At 08:19 AM 07/28/10, you wrote:

GE PR36, shudder!

A brick with wires that easily broke when the case was opened or shut.
Not a nice radio to have on the bench.

I ran a Portamobile 1 on 52.525 about 10 years ago, guess I'll have to dig it out of the storage and see what shape it's in these days.

Moving slightly off topic, I recently came across a Motorola mobile mic with the cast metal housing. A real favorite of the cops back in the day; it had many uses, only one of which had anything to do with communicating via voice.

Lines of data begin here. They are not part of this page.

Within MS2, AlB2-type TaB2 (space group P6/mmm) is found to have a lattice parameter a of 3.059 Å and a c lattice constant of 3.346 Å. In the lab, it shows a = 3.098, c = 3.241 Å (AlB2 type).
Within RPA, tetragonal strontium dicarbide (space group I4/mmm, #139) (geometry: r2SCAN) is found to have a cohesion energy of 5.49 eV/atom.
Within r2SCAN0, Ga₄SnSe₇ (gallium tin selenide) (space group Pc, #7) (after r2SCAN+rVV10 structural relaxation) is found to have a calculated minimum vertical gap between the valence and conduction bands of 3.65 eV. Measurements on it find a band gap of 2.55 eV (monoclinic, single crystal).
chalcopyrite CdSnP2 (space group I-42d) (on the r2SCAN+rVV10 structure) was studied in DFT (r2SCAN), where its electronic part of the relative permittivity (εel) equals 10.6. Measurements on CdSnP2 (I-42d) find an electronic permittivity of 10 (chalcopyrite, 300 K, unpolarized, infrared).
Within r2SCAN+D3, CdO (space group Fm-3m) is found to have a formation energy from the elements of -1.29 eV/atom. In the lab, it shows a formation enthalpy of -1.353 eV/atom.
Within HSE06+D3, Re₄Si₇ (rhenium silicide) (space group Cm, #8) is found to have an atomic volume of 13.1 Å³/atom.
Within BEEF-vdW, with its ensemble's spread, hexagonal chromium disilicide is found to have a formation energy from the elements of -0.34 eV/atom. As measured, CrSi2 (P6222) has a formation enthalpy of -100.5 kJ/mol (hexagonal, 298 K).
SbSeI (space group Pnma) (on the r2SCAN+rVV10 structure) was studied in CAM-B3LYP, where its calculated energy gap equals 4.40 eV. In experiments on it, the optical gap is 1.63 eV (optical absorption).
BeTe (space group F-43m) was studied in PBE0, where its atomic volume equals 22.4 Å³/atom.
Ti₂GaN MAX phase was studied in RPBE, where its isotropic shear modulus equals 105 GPa, its tensile modulus (isotropic) equals 254 GPa, its Poisson's ratio (polycrystalline average) equals 0.214, its elastic stiffness coefficient c11 equals 284 GPa, its elastic stiffness coefficient c12 equals 70.8 GPa and its elastic stiffness coefficient c13 equals 89.9 GPa.
Within B3LYP, B2 YIr (space group Pm-3m) is found to have a formation energy from the elements of -1.12 eV/atom. Experimentally, it has a formation enthalpy of -132 kJ/mol (powder, direct synthesis calorimetry at 1473 K).
c-silicon was studied in optB88-vdW, where its zone-center transverse-optic mode frequency ωTO equals 503 cm^-1 and its long-wavelength LO phonon frequency ωLO equals 503 cm^-1. As measured, it has a zone-centre TO phonon of 519 cm⁻¹ (diamond structure, Raman line, low temperature, Raman scattering) and a zone-centre LO phonon of 521 cm⁻¹ (diamond, 298 K, Raman scattering).
La4InSbS9 (space group P41212) was studied in revPBE, where its calculated minimum vertical gap between the valence and conduction bands equals 2.35 eV. As measured, La4InSbS9 (P41212) has an optical gap of 2.07 eV.
palmierite-type barium orthovanadate was studied in HSE06+D3, where its calculated energy gap equals 5.55 eV. In the lab, it shows a band gap of 3.57 eV (powder, UV-vis diffuse reflectance).
Within RPBE, C15 ZrZn₂ (space group Fd3̄m, #227) is found to have a spin moment of zirconium of 0.60 Bohr magnetons.
CoCO₃ (cobalt(II) carbonate) (space group R3̄c, #167) was studied in BLYP (remark: in its own antiferromagnetic order), where its net spin moment equals 0.00 μB/atom.
Within SCAN, C40 VSi2 (space group P6422) is found to have a spin moment of vanadium of 0.28 Bohr magnetons.
Within optB86b-vdW, PbBiO₂Cl (space group Cmcm, #63) is found to have a lattice parameter a of 5.655 Å, a b-axis lattice constant of 12.361 Å and a c lattice constant of 5.608 Å. In the lab, it shows a = 5.627, b = 12.425, c = 5.575 Å (diffraction, on the paper's own axes).
Within hybrid DFT (HSE06), corundum-type Mg₄Ta₂O₉ is found to have a calculated minimum vertical gap between the valence and conduction bands of 6.02 eV.
β-HfB₂O₅ was studied in BEEF-vdW, where its lattice parameter a equals 4.425 Å, its b-axis lattice constant equals 6.967 Å, its c lattice constant equals 9.048 Å and its beta equals 90.67 deg. In experiments on HfB2O5 (P21/c), a = 4.385, b = 6.906, c = 8.976 Å (X-ray diffraction, on the paper's own axes).
KCN (potassium cyanide) (space group Pmmn, #59) was studied in DFT (r2SCAN), where its incompressibility equals 18 GPa. In the lab, KCN (cubic, Fm-3m) shows a bulk modulus of 14.3 GPa (single crystal, 298 K, derived from single-crystal elastic constants).
Within PBE0, mullite-type Bi₂Ga₄O₉ is found to have an incompressibility of 101 GPa. In experiments on it, the bulk modulus is 102 GPa (synchrotron powder XRD in diamond anvil cell).
γ-nickel(II) orthosilicate was studied in r2SCANh, where its calculated minimum vertical gap between the valence and conduction bands equals 4.35 eV.
ZrSiS (zirconium silicon sulfide) (space group P4/nmm, #129) was studied in r2SCANh, where its elastic stiffness coefficient c33 equals 224 GPa, its elastic stiffness coefficient c44 equals 94.3 GPa and its elastic stiffness coefficient c66 equals 133 GPa.
Ga2SnGeS6 (space group Fdd2) was studied in vdW-DF-cx, where its atomic volume equals 23.3 Å³/atom. In the lab, it shows a volume of 23.79 Å³/atom (298 K, diffraction).
alpha-magnesium orthosilicate was studied in DFT (r2SCAN), where its elastic stiffness coefficient c44 equals 85.4 GPa and its elastic stiffness coefficient c66 equals 71.0 GPa.
Within r2SCANh, HoVO4 (space group I41/amd) is found to have an isotropic shear modulus of 57.6 GPa, a tensile modulus (isotropic) of 153 GPa, a Poisson's ratio (polycrystalline average) of 0.331, an elastic stiffness coefficient c11 of 275 GPa, an elastic stiffness coefficient c12 of 53.3 GPa and an elastic stiffness coefficient c13 of 93.9 GPa. As measured, it has a C11 of 246.4 GPa.
Within DFT (LDA), alpha-NaFeO2-type KBiSe₂ is found to have a lattice parameter a of 4.196 Å and a c lattice constant of 22.501 Å. In the lab, it shows a = 4.264, c = 23.029 Å (298 K, synchrotron powder diffraction).
Within r2SCAN+D3, NaVSi₂O₆ pyroxene is found to have an elastic stiffness coefficient c33 of 291 GPa, an elastic stiffness coefficient c44 of 69.1 GPa and an elastic stiffness coefficient c66 of 102 GPa.
Within HSE06+D3, BaTm₂ZnO₅ (barium thulium zinc oxide) (space group Pnma, #62) is found to have a lattice parameter a of 12.052 Å, a b-axis lattice constant of 5.586 Å and a c lattice constant of 6.902 Å. Measurements on it find a = 12.258, b = 5.684, c = 7.01 Å (diffraction, on the paper's own axes).
Within revPBE+D3, V₆O₁₃ (hexavanadium tridecaoxide) (space group C2/m, #12) is found to have a spin moment of vanadium of 0.73 Bohr magnetons and a spin moment of oxygen of 0.12 Bohr magnetons.
rock-salt rubidium fluoride (space group Fm3̄m, #225) was studied in hybrid DFT (HSE06) (remark: of the electrons alone, at long wavelengths), where its n equals 1.40 and its birefringence Δn equals 0.000. Measurements on it find a refractive index of 1.388 (at 2000 nm).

Other uses had to do with communicating, but were more non-verbal in nature and directed at the jerk in the back seat of the cruiser.

Milt
N3LTQ

On alternate means of communication...

Ten to fifteen years ago there was  a gentleman that
used to be seen at every last-saturday-of-the-month
electronics / ham radio swap meet...
Always wore the same baseball cap, and always was
looking for only one thing.

All he'd buy were the old cast metal-case microphones,
and he'd buy them in any condition, as long as the case
was intact and undented.

One day I commented on him to one of the guys that
ran the swap meet ..   and was told that it had taken
a year or so to figure the guy out.  It seemed that he
wouldn't tell anybody why he was buying just microphones,
but finally he was seen selling at another swap meet, in a
hispanic part of town on one saturday and an oriental part
of town another saturday.

Apparently the gentleman in question bought the mics for
a dollar or two, he'd take them home, strip them and
bead-blast the cases, then chrome most of them and
powder coat the rest of them.
They'd get new mic elements, PTT switches, and cords.  The
guy would sell the "new" mics to taxicab drivers - apparently
the hispanic drivers loved the chrome and the oriental drivers
loved the powder coat...  He was selling the chromed ones
outright, with your choice of GE or Moto connectors, and
taking orders with up-front deposits for your choice of color
powder coat and connector type.

It seems that a metal case mic is NOT considered an offensive
weapon by police investigators... but makes a dandy defensive
one when swung at the end of a few inches of mic cord...
it would quiet down any unruly customer.